Exercise description:
Find every line in the entries that holds the string "PBEsol" and report it.
= = = = = = =
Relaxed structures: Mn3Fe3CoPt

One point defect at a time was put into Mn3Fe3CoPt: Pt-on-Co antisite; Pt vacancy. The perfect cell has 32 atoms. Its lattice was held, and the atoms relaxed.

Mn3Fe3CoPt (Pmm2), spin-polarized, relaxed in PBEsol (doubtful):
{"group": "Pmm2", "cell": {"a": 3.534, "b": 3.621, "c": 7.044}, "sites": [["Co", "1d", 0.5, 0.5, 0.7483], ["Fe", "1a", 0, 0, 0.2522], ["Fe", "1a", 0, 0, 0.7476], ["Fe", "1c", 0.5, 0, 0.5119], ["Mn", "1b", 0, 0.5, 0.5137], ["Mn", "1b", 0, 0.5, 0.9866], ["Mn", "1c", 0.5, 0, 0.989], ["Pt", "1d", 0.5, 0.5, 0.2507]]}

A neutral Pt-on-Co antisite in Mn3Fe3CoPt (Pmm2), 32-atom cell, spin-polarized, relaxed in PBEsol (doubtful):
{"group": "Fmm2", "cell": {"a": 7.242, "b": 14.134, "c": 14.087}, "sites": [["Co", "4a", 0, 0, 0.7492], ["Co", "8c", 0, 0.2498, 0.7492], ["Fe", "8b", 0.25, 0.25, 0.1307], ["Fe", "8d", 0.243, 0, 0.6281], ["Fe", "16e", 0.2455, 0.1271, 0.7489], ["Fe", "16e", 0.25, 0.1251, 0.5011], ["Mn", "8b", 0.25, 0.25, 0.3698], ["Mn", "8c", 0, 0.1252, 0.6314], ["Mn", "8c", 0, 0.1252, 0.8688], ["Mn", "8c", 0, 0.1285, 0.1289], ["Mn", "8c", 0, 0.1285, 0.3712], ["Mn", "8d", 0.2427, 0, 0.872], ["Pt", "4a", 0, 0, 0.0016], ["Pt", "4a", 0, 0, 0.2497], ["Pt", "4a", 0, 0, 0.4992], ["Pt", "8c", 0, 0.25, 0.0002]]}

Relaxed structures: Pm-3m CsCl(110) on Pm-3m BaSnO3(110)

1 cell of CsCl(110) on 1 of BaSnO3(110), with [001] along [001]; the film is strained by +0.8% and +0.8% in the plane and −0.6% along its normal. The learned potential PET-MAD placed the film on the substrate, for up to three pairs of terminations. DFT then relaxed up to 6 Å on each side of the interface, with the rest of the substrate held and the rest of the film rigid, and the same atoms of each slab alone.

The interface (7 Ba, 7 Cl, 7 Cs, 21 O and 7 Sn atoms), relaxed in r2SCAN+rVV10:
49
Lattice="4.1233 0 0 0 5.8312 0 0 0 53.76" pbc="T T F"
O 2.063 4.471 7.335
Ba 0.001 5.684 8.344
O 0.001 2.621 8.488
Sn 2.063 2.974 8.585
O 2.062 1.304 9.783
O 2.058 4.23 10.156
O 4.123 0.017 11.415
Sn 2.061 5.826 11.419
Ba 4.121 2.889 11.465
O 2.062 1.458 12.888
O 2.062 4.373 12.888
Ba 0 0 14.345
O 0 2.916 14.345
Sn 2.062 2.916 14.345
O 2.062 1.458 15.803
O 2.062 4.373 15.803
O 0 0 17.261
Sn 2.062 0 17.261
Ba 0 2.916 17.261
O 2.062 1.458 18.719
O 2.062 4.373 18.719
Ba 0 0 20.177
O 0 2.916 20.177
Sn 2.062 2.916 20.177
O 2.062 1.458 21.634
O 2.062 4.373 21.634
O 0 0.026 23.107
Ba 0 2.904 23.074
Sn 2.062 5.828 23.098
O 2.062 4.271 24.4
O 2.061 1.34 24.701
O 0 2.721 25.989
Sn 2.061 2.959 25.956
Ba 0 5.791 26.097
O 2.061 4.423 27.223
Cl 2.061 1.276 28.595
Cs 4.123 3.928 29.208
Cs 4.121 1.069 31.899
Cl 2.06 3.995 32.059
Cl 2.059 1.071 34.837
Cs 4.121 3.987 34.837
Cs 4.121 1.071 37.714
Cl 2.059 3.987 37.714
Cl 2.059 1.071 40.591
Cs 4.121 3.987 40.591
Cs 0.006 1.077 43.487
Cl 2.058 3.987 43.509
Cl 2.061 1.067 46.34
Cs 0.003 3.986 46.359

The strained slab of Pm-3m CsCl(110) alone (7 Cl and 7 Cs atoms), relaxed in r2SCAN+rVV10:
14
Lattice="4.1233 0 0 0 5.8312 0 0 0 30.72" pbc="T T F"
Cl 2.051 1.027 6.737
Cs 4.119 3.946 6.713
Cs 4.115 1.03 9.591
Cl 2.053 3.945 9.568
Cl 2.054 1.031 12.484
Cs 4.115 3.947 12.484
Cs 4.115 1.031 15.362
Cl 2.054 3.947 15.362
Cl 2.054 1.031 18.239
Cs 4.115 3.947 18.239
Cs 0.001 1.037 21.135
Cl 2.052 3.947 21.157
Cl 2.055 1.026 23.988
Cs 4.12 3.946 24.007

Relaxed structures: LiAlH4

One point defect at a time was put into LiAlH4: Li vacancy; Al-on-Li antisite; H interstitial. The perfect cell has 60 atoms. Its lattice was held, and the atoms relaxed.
= = = = = = =
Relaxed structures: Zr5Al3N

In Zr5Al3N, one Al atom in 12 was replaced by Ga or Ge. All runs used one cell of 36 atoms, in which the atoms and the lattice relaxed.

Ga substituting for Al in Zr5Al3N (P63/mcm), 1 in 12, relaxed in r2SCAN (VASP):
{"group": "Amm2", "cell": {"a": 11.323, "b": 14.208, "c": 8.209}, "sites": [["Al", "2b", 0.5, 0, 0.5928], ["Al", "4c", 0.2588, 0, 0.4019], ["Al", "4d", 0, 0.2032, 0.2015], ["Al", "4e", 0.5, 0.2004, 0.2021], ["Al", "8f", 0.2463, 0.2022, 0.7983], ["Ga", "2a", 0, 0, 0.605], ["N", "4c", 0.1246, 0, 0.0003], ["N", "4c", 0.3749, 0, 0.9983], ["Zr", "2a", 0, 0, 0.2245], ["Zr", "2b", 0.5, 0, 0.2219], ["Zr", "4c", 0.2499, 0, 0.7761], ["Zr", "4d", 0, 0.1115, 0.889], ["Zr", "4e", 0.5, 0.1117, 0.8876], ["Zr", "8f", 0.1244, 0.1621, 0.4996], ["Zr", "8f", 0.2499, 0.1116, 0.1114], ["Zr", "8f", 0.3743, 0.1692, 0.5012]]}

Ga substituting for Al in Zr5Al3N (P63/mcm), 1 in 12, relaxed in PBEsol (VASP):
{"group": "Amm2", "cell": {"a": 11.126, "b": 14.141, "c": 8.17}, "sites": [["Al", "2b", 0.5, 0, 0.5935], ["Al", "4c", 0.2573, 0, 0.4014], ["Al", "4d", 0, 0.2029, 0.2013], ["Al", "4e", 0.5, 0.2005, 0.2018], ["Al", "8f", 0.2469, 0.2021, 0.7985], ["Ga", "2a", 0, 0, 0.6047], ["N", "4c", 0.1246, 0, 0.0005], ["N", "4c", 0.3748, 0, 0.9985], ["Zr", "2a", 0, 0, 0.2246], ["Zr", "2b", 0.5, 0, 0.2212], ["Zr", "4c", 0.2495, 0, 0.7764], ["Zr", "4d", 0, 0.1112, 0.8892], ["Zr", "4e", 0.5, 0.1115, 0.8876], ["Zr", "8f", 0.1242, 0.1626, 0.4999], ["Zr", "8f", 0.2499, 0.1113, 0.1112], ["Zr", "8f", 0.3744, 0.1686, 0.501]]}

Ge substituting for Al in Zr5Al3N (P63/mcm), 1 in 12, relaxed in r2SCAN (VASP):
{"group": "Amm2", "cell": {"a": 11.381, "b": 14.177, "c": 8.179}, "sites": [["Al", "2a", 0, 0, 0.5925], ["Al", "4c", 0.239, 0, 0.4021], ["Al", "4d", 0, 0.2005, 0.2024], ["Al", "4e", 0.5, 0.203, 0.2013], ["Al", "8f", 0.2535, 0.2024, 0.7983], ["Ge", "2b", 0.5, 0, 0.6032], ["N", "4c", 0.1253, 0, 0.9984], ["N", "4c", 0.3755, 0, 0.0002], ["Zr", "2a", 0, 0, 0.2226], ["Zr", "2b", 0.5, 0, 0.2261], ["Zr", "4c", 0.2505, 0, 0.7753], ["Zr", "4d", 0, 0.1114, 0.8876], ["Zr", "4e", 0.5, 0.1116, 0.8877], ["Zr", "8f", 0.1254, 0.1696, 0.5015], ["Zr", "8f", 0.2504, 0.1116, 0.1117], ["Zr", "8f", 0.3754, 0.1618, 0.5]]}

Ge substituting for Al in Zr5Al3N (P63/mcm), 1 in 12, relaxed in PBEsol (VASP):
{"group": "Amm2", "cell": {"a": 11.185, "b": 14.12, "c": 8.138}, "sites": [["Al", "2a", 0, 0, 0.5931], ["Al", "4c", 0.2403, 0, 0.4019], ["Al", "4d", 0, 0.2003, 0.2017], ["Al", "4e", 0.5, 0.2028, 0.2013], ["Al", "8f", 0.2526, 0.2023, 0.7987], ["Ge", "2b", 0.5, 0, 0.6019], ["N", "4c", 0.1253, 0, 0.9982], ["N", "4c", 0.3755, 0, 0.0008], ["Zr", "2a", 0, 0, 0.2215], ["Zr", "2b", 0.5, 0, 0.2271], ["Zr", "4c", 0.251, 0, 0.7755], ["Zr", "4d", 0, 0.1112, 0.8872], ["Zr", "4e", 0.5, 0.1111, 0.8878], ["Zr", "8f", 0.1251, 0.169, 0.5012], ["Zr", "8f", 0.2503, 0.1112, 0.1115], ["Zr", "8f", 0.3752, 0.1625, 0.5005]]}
= = = = = = =
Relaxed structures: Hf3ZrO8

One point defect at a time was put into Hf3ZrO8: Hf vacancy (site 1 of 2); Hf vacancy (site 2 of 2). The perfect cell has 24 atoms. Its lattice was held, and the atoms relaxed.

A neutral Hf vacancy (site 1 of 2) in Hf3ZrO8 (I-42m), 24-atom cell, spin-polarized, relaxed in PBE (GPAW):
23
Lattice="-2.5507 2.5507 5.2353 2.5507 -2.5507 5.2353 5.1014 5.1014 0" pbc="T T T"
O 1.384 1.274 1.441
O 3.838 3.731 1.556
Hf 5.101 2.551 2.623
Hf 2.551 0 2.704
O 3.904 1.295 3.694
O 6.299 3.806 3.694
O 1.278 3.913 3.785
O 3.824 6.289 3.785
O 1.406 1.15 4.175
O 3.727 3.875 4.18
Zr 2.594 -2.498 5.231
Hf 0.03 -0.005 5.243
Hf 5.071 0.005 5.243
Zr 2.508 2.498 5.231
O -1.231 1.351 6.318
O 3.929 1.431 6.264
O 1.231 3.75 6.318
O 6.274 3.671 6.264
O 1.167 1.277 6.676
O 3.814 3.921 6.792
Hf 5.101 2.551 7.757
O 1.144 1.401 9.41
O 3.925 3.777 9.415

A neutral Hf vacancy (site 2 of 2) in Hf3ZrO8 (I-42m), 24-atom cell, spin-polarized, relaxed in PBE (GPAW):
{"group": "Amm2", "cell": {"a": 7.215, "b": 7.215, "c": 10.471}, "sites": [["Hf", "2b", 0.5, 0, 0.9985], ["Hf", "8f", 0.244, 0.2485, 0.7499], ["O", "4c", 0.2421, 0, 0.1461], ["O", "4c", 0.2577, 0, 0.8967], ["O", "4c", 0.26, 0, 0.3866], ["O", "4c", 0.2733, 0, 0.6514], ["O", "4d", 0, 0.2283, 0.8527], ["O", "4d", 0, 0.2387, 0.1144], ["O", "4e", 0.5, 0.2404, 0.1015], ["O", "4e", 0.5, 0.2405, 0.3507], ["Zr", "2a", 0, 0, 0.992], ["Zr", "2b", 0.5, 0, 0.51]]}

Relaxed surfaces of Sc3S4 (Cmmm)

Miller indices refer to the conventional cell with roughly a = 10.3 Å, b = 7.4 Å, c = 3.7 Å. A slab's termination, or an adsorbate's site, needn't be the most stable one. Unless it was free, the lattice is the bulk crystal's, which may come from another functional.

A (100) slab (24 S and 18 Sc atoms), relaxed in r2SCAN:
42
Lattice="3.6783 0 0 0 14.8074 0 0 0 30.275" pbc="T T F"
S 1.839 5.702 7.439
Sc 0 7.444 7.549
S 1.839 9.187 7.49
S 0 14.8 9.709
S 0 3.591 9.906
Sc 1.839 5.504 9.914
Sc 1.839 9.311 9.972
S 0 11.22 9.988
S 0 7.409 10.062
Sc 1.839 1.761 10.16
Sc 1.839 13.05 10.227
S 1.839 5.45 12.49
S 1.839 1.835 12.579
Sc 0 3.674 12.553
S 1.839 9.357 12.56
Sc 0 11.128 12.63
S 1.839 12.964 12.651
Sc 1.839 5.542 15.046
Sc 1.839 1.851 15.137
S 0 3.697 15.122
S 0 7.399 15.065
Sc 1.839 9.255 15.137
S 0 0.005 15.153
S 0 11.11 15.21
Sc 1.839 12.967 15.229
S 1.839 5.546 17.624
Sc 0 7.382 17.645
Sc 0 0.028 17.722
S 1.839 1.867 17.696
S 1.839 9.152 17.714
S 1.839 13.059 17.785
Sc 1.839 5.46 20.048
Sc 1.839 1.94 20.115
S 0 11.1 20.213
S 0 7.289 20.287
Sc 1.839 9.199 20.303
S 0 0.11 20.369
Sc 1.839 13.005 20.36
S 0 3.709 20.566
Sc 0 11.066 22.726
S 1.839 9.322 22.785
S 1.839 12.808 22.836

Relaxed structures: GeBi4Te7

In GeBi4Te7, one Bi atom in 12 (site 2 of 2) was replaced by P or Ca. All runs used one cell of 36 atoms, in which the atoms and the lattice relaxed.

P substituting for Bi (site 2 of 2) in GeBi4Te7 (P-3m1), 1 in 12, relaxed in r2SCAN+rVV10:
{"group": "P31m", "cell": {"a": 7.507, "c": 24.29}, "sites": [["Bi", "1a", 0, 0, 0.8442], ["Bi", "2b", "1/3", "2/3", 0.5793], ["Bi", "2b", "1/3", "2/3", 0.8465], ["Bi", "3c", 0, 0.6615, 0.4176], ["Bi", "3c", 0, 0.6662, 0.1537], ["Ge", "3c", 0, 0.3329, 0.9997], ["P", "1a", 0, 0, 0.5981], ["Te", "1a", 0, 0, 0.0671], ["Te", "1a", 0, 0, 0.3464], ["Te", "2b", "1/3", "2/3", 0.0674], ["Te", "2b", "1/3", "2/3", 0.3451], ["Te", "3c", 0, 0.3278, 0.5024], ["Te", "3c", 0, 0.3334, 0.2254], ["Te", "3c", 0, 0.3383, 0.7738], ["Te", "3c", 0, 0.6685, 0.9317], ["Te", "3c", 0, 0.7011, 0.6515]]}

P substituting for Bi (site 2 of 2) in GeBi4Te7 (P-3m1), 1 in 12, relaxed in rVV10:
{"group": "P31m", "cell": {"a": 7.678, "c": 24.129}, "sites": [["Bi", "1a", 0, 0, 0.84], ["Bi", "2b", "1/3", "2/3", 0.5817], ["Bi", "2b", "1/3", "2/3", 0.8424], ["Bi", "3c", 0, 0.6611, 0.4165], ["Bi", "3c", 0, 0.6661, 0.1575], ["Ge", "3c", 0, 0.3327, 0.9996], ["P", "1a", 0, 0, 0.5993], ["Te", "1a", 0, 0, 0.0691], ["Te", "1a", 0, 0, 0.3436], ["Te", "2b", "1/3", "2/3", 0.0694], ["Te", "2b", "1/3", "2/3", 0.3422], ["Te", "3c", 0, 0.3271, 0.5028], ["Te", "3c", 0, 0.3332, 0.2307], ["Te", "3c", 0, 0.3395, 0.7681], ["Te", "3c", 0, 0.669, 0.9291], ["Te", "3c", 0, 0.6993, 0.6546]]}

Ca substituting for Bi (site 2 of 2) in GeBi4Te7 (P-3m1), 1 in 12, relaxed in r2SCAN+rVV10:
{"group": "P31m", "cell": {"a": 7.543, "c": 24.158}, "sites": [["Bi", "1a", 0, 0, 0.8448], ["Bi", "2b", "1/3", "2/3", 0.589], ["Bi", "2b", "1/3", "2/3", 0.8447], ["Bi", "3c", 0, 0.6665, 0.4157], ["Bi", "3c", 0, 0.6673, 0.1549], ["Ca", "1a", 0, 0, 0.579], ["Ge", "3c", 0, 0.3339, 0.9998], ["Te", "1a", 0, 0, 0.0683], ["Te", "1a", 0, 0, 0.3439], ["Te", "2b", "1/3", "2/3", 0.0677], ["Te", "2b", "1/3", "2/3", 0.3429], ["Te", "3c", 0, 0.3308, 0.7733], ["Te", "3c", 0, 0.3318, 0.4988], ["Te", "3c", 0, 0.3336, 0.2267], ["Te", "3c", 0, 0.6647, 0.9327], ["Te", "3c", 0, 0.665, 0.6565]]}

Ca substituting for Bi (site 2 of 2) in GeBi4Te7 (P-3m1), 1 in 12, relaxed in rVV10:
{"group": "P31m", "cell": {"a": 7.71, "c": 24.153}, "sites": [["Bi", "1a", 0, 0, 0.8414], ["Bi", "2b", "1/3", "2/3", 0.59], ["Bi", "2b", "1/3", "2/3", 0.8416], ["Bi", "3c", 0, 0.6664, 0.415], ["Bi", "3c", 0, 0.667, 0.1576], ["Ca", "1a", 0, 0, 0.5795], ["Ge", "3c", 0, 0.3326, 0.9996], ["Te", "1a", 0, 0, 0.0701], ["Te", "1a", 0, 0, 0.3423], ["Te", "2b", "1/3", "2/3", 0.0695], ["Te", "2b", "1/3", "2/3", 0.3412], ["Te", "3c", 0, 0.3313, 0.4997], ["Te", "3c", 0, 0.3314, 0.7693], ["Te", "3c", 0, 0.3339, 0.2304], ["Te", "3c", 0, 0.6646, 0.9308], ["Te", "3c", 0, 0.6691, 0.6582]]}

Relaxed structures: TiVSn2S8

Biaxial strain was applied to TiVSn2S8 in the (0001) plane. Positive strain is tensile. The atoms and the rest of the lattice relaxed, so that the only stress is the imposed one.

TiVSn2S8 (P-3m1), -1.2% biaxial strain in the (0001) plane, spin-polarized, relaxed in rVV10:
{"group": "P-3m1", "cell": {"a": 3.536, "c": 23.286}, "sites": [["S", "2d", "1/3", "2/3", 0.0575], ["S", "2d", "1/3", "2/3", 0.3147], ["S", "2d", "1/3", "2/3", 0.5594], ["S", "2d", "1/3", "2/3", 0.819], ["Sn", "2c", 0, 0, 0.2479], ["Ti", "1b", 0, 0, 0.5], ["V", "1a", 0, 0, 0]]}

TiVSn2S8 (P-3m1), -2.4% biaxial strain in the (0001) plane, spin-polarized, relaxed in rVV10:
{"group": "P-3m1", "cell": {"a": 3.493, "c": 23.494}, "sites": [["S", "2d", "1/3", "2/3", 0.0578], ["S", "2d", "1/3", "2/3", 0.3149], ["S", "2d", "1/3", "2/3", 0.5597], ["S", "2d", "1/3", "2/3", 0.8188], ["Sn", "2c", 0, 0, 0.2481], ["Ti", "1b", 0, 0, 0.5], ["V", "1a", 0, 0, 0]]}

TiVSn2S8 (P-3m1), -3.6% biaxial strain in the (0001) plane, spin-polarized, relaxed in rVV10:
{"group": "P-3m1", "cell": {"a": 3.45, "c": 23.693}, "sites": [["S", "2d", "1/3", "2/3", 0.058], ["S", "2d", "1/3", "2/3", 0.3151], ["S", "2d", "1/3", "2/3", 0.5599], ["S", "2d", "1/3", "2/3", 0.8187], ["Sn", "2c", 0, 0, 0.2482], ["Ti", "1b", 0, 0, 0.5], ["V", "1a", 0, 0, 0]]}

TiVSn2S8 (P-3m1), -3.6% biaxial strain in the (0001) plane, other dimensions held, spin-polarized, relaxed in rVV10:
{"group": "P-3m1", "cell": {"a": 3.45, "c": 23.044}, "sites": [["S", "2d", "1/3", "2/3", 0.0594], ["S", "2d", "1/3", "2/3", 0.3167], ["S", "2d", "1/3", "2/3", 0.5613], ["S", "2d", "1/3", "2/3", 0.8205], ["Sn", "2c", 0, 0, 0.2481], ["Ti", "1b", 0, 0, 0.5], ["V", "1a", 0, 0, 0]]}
= = = = = = =
The completed task:
Mn3Fe3CoPt (Pmm2), spin-polarized, relaxed in PBEsol (doubtful):
A neutral Pt-on-Co antisite in Mn3Fe3CoPt (Pmm2), 32-atom cell, spin-polarized, relaxed in PBEsol (doubtful):
Ga substituting for Al in Zr5Al3N (P63/mcm), 1 in 12, relaxed in PBEsol (VASP):
Ge substituting for Al in Zr5Al3N (P63/mcm), 1 in 12, relaxed in PBEsol (VASP):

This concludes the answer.